--- WHAT YOU HAVE TO DO ---
Below are the records; copy every line in them that holds the string "biaxial".

--- Records drawn from a dataset ---
________________________
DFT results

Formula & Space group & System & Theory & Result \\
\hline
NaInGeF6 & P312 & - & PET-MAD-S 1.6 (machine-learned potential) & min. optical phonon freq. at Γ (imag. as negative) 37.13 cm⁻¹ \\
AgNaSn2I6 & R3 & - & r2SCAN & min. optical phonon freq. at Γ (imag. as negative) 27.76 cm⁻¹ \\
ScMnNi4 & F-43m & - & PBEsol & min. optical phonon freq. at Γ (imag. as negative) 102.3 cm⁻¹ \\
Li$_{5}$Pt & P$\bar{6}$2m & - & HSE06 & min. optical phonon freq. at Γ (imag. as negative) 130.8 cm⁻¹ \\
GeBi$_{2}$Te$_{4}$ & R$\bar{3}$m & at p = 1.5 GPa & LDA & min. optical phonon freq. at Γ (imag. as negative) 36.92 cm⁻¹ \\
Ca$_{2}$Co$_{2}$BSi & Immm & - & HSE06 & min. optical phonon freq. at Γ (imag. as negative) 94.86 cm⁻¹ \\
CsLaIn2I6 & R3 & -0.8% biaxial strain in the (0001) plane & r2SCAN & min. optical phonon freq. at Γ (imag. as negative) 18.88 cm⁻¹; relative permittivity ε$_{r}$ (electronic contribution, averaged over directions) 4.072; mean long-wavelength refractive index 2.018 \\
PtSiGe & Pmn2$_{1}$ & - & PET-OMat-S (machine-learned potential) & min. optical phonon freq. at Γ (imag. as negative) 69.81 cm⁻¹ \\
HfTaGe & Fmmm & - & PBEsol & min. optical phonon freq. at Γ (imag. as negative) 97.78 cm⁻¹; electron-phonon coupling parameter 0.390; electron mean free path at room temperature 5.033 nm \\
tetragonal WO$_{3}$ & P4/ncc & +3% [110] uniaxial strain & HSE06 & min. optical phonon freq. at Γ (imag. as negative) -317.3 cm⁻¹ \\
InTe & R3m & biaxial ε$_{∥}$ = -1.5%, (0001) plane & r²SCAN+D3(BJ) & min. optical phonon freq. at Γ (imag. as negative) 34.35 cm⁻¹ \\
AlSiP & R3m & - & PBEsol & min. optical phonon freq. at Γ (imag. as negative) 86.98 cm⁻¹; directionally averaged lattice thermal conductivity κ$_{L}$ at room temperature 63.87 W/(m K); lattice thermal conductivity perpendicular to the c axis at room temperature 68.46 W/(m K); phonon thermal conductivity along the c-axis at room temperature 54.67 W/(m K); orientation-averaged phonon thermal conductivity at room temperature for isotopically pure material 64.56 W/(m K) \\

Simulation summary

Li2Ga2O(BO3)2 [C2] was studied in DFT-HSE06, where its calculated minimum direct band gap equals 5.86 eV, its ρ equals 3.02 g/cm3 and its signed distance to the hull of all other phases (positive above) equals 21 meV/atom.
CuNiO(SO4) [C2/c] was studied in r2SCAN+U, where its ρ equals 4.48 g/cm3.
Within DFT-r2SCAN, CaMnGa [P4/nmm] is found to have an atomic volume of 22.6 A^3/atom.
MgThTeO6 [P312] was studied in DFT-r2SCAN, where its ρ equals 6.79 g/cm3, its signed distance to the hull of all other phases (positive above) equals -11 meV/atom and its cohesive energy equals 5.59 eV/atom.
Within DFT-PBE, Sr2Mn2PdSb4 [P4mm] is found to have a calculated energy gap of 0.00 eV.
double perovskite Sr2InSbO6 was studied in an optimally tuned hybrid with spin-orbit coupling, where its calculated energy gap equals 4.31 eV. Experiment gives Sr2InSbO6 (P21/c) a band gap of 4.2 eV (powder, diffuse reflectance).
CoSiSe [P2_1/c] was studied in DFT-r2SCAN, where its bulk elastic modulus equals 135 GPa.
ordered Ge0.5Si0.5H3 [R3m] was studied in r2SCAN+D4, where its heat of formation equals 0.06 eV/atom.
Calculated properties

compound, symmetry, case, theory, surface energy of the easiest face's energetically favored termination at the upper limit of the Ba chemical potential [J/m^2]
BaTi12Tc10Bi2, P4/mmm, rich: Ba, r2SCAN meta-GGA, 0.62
________________________
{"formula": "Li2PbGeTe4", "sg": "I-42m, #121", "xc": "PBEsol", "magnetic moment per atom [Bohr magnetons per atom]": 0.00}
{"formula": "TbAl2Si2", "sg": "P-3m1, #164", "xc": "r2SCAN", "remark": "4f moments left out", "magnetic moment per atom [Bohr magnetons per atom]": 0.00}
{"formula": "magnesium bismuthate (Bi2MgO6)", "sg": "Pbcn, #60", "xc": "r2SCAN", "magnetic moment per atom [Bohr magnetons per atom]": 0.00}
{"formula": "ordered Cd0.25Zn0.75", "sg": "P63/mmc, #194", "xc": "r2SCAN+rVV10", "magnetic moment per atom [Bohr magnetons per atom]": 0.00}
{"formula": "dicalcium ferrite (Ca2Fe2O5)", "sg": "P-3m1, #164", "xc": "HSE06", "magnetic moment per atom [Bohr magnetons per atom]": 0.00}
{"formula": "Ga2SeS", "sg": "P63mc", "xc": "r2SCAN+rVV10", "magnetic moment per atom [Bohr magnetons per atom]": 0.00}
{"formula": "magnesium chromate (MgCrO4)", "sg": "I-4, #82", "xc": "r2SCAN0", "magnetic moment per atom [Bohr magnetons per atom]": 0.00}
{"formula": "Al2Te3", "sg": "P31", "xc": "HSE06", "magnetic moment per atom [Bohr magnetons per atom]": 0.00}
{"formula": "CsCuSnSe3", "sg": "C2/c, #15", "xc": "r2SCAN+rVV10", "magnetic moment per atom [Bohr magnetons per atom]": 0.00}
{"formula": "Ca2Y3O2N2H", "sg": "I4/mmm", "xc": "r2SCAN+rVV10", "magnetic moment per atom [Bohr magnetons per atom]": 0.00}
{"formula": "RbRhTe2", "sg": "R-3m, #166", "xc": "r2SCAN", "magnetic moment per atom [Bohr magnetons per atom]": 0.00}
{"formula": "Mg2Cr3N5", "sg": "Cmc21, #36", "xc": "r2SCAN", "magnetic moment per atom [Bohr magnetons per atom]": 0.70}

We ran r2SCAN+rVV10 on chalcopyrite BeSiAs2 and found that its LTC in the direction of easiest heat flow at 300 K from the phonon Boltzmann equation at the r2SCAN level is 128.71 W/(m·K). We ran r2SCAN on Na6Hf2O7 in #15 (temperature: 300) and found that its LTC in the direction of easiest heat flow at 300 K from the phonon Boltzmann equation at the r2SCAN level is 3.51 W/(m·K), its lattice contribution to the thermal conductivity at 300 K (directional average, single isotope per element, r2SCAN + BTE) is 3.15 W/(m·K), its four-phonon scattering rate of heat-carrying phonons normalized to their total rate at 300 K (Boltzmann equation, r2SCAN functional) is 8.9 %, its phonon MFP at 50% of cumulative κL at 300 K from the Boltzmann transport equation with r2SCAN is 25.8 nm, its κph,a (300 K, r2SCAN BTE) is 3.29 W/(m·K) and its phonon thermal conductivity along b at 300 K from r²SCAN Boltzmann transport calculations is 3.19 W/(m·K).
________________________
--- EXERCISE SOLUTION ---
CsLaIn2I6 & R3 & -0.8% biaxial strain in the (0001) plane & r2SCAN & min. optical phonon freq. at Γ (imag. as negative) 18.88 cm⁻¹; relative permittivity ε$_{r}$ (electronic contribution, averaged over directions) 4.072; mean long-wavelength refractive index 2.018 \\
InTe & R3m & biaxial ε$_{∥}$ = -1.5%, (0001) plane & r²SCAN+D3(BJ) & min. optical phonon freq. at Γ (imag. as negative) 34.35 cm⁻¹ \\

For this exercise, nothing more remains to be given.